• United States
Managing Editor, Network World Fusion

Readers on relocating

Apr 01, 20033 mins
Data Center

* Your colleagues sound off on the subject of moving for an employer

We’ve covered a lot of topics in the 2+ years of this newsletter, but the topic of relocation really caught readers’ attention. I received a ton of response to the newsletter (see editorial link below) that cited a survey that said more managers are refusing to relocate when asked by their employer.

The survey cited aftershocks of Sept. 11, the economy and more as factors in managers’ decisions. Yet our reader colleagues came up with many more excellent reasons:

* Company loyalty. Many readers said they feel as if it’s on the decline in this economy and were concerned that they’d pick up and move only to find themselves the victim of a layoff or corporate merger once relocated. “So you are left to fend for yourself in a strange city without your established local network, and you’re on your own to navigate both the company and the new city, not to mention schools, spouse’s job, etc.,” one reader stated.

* Cost of living differences. Moving from San Francisco to Boise is one thing, moving the other way is another. 

* Lateral moves. “I have heard of more than one company asking for personnel movement not only in a lateral career path but with what would amount to a decrease in pay, if state taxes and other new expenses are taken into account,” one reader says.

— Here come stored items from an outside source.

## Cs2ZrF6 [Fm-3m]
PBEsol results
frequency of the highest optical mode at q = 0 neglecting LO–TO splitting: 568 cm⁻¹

## Ta4NiH5 [Imm2]
r2SCAN results
frequency of the highest optical mode at q = 0 neglecting LO–TO splitting: 1554 cm⁻¹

* Trust: “I’ve personally stuck it out in a job that is two steps back from my old career path on the principle of ‘Better the devil I know than the devil I don’t.’ “

* Budgets. “I believe that a lot of companies out there are not relocating people due to cost cutting measures. We have seen very curtailed and limited relocation in the last 18 to 20 months due to the economy and cost consciousness.  Promotions are still taking place, but w/o the relocation normally associated with them.”

* Relationships. Relocating removes you from not only a corporate environment that you know well, but also from your community. “I have a life inside work, my close colleagues in my department, those whom I have worked with in other departments or on other projects in the past.  It is a community in which I am known, and let’s face it, spend most of my waking hours. My family need a community around them too, and uprooting them to follow my career ambitions denies them this.”